Senate Majority Leader Harry Reid (D-Nev.) on Tuesday slammed Speaker John Boehner’s (R-Ohio) debt offer, which Reid said would raise billions of dollars in taxes on middle-class families.
Reid said Boehner would raise taxes on the middle class to shield “millionaires and billionaires” from feeling “pain” and dismissed the latest Republican proposal to the White House as a “nonstarter.”
“Republicans are so intent on protecting low tax rates for millionaires and billionaires, they’re willing to sacrifice the middle-class families’ economic security to do so,” he added.
Boehner’s plan would raise $800 billion by curtailing a variety of unspecified tax breaks, cut healthcare programs by $600 billion and reduce other mandatory spending by $300 billion.
The GOP plan doesn't specify which tax breaks would be done away with to raise $800 billion, but Reid said it would be impossible to find the sum without ending popular tax breaks for the middle class.

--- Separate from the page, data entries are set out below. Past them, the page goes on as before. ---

formula, symmetry, system, theory, remark, result
EtCp/Ir(211), -, 1.82 nm² cell, optB88-vdW//rev-vdW-DF2, not checked against measurements, "adsorbate formation energy averaged over the layer, 0.5 nm⁻², with chemical potentials set by CH4(g) and H2(g) 4.15 eV; adsorbate formation energy averaged over the layer, 1.1 nm⁻², with chemical potentials set by CH4(g) and H2(g) 4.17 eV; adsorbate formation energy averaged over the layer, 1.6 nm⁻², with chemical potentials set by CH4(g) and H2(g) 4.27 eV; adsorbate formation energy averaged over the layer, 2.2 nm⁻², with chemical potentials set by CH4(g) and H2(g) 4.35 eV; adsorbate formation energy averaged over the layer, 2.7 nm⁻², with chemical potentials set by CH4(g) and H2(g) 4.86 eV; adsorbate formation energy averaged over the layer, 3.3 nm⁻², with chemical potentials set by CH4(g) and H2(g) 5.24 eV"
low-density amorphous InGaZnO4 (5.24 g/cm³), -, "O atom (bonded to 2 Ga and 1 Zn; 2.74 Å from the defect) at an O vacancy (charge 0; the missing O was bonded to 2 In and 2 Zn; nearest metals In at 2.1 Å, In at 2.1 Å, Zn at 2.5 Å, Zn at 2.6 Å and Ga at 3.7 Å)", DFT-r2SCAN, "such values missed their lab check; a learned potential made the glass; includes a lasting rearrangement of the glass; the sign means little, as η is near 1", ¹⁷O quadrupolar coupling constant C_Q -3.87 MHz; quadrupolar asymmetry 0.94
"Hf0.5Zr0.5O2 (monoclinic, P21/c)", -, "clamped to the polar phase's (101) plane at -3% biaxial strain, in its own lowest orientation, one quasi-random Hf16Zr16O64 cell", r2SCAN+rVV10, the monoclinic phase is strongly distorted, effective coordination number of hafnium 6.3; average bond length of Hf 2.106 Å; effective coordination number of zirconium 6.3; average bond length of Zr 2.120 Å; effective coordination number of oxygen 3.2; average bond length of O 2.117 Å
a-SiO2 (4.1 OH/nm²), -, "reaction O-H* + Si3H8 → O-SiH2(SiH3)* + SiH4, 1.45 nm² cell", ωB97M-V//r2SCAN+rVV10, r2SCAN+rVV10 missed its lab check on barriers; one patch of a glass that a learned potential made; the slab has a lower form, activation barrier from the adsorbed state 1.99 eV; transition-state energy referenced to the reactants at infinite separation 1.25 eV
Ge dangling bond back-bonded to three Ge atoms near the GeO2/Ge(001) interface, -, "1.5 Å into the Ge from interface 2, total charge 0, reaction: Ge• + H2 → Ge-H + H", HISS + transition-state theory with a kT/h prefactor, "one path at one site in one model; the released atom ends up bonded, not free; more than one step, with one saddle converged; not checked against measurements", log10(kf/s⁻¹) with zero-point energy correction at 125 °C -4.5; log10(kf/s⁻¹) with zero-point energy correction at 400 °C 2.8
nitrogen substituting for selenium in a free-standing 2H Janus WSSe single layer, -, -, r2SCAN+rVV10, -, thermodynamically stable charge state with the Fermi level at mid-gap -1 e
monoclinic ZrO2(-111) hydroxylated to 4.5 bridged OH groups/nm², -, "N atom (in C11H24HfN3; bonded to H, 2 C and Hf; donating an H bond to O) of reacted HfCp(NMe2)3 (turned into C11H24HfN3 (with H from the slab, on O)), coverage 0.75 per nm²", r2SCAN ΔSCF on r2SCAN+rVV10 geometries, "its lab check passed, but had no case like this; other products may be lower", BE(N 1s) relative to E_vac of the surface prior to adsorption (single-line experimental calibration) 403.92 eV
Nb2Be17, R-3m, r2SCAN structure, LAK, -, G/A (ballistic) across (0001) 0.514 ×10¹⁵ S/m²; G/A (ballistic) across (10-10) 0.480 ×10¹⁵ S/m²; G/A (ballistic) across (11-20) 0.477 ×10¹⁵ S/m²; G/A (ballistic) across (10-11) 0.497 ×10¹⁵ S/m²
TaOCl(OH)3(H2O)- + Cl- + H+ = TaCl2(OH)4- + H2O (aqueous), -, -, DLPNO-CCSD(T)/CBS//B3LYP-D4 plus ωB97M-V/SMD solvation with no outer waters and a literature proton hydration energy, "not checked against measurements, and ωB97M-V/SMD's mean absolute error on binding constants is 8.1 log units", log K at 25 °C 6.2
an interstitial O2 molecule in amorphous Ga2O3, -, "at a site beside a void where it rests at charge 0 as a triplet O2 molecule, with O bonded to no metal, and O bonded to no metal, Fermi level at the conduction band minimum, against O2 gas", DFT-HSE06, "a learned potential made the glass; not checked against measurements, and a related check on crystals missed; without dispersion; one site in one model", formation energy in charge state 0 0.55 eV; formation energy in charge state -1 -0.60 eV; formation energy in charge state -2 -1.71 eV
amorphous Al2O3 surface with an F coverage of 7.2 nm⁻², -, "top Al atom (originally bonded to 2 O and 2 F) carrying 1 NH3, 1.11 nm² cell", r2SCAN+rVV10, "a state may be metastable; one patch of a glass that a learned potential made; the surface is metastable, as it has a lower form", net Bader charge on the Al atom 2.58 e; total net charge on the ligands (Bader) 0.05 e; displacement of the Al atom toward the vacuum 0.43 Å; d_min(Al–surface) 1.76 Å; residual coordination number of the Al atom to the surface 2
"H-covered Si(001)-2×1, strained by −3.0% in its plane", -, "neutral Pb atom on Si's site, 2.22 nm² cell", HSE06-D3(BJ)//r2SCAN+rVV10, "its k-points omit Γ, so the gap may be too wide", "computed gap of the thin slab with its surface states (with Pb in the fourth atomic layer (between the dimer rows)) 1.52 eV; highest occupied level of the slab (with Pb in the fourth atomic layer (between the dimer rows), relative to vacuum) -5.09 eV; lowest unoccupied level of the slab (with Pb in the fourth atomic layer (between the dimer rows), relative to vacuum) -3.57 eV; computed gap of the thin slab with its surface states (with Pb in the fourth atomic layer (under a dimer row)) 1.52 eV; highest occupied level of the slab (with Pb in the fourth atomic layer (under a dimer row), relative to vacuum) -5.09 eV; lowest unoccupied level of the slab (with Pb in the fourth atomic layer (under a dimer row), relative to vacuum) -3.57 eV"
CH3C(CH)O* → CH3C(C)O* + H* on the Al-terminated RuAl(100) surface, -, -, RPBE//rev-vdW-DF2, a much lower path may exist, "forward barrier Ea,fwd, referenced to the adsorbed reactant 1.75 eV"
initially clean Ge(100)-p(2×2) with buckled dimers after adsorption of 6.3 Br atoms per nm², -, 1.28 nm² cell, r2SCAN+rVV10, -, total number of ruptured back bonds in the cell 0.0
P6_3mc ZnO with a substitutional Si_Zn concentration of 5.9×10²⁰ cm⁻³ (1.39% of Zn sites), -, "periodic array of neutral dopants, at the undoped r2SCAN lattice, no spin-orbit coupling", LAK on r2SCAN geometries, not checked against measurements, "band velocity at the Fermi surface normalized to the undoped band's (corrected for the dopant array's band folding) 1; Bloch spectral weight of the unfolded band at the Fermi level EF 97 %; Si-derived fraction of the band at the Fermi level EF 0.3 %; projected weight of the undoped band on the atom to be replaced, at the Fermi surface 0.6 %"
the gas-phase reaction Fe(cod)(CO)3 → Fe(cod)(CO)2 + CO, -, "cod: 1,5-cyclooctadiene", ωB97M(2)//PBE0-D3(BJ), this method missed its lab check; far from the other functionals, bond dissociation enthalpy at 298 K 276.3 kJ mol⁻¹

“Their proposal was short on specifics but we do know from independent analysis that it is impossible to raise enough revenue and make a dent in our deficit without using one of two things — raising tax rates on the top 2 percent or raising taxes on the middle class,” Reid said.
He cited a study by the Tax Policy Center that he said “called it mathematically impossible to give tax breaks to the rich without harming the middle class.”
The framing of the nation’s deficit problem as a zero-sum game between a small number of wealthy Americans and the middle class is one that Democrats used successfully time and again on the campaign trail.
Democrats leveled a similar criticism against Sen. Pat Toomey (R-Pa.) in 2011 after he submitted to the deficit-reduction supercommittee a plan to raise $250 billion by closing various tax loopholes.
Reid urged centrist Democrats and Republicans to sign a discharge petition to be introduced by House Democratic Leader Nancy Pelosi (Calif.) that would force a vote in the lower chamber on a Senate-passed bill raising income tax rates on families earning more than $250,000 a year.
“Now, all Democratic House members, as far as I know, every one of them will sign this discharge petition,” Reid said. “If every Democrat signs this, we’ll only need about 25 Republicans to join.”
Reid said Democratic leaders have heard from Republican rank-and-file members in the House who "are willing to move forward."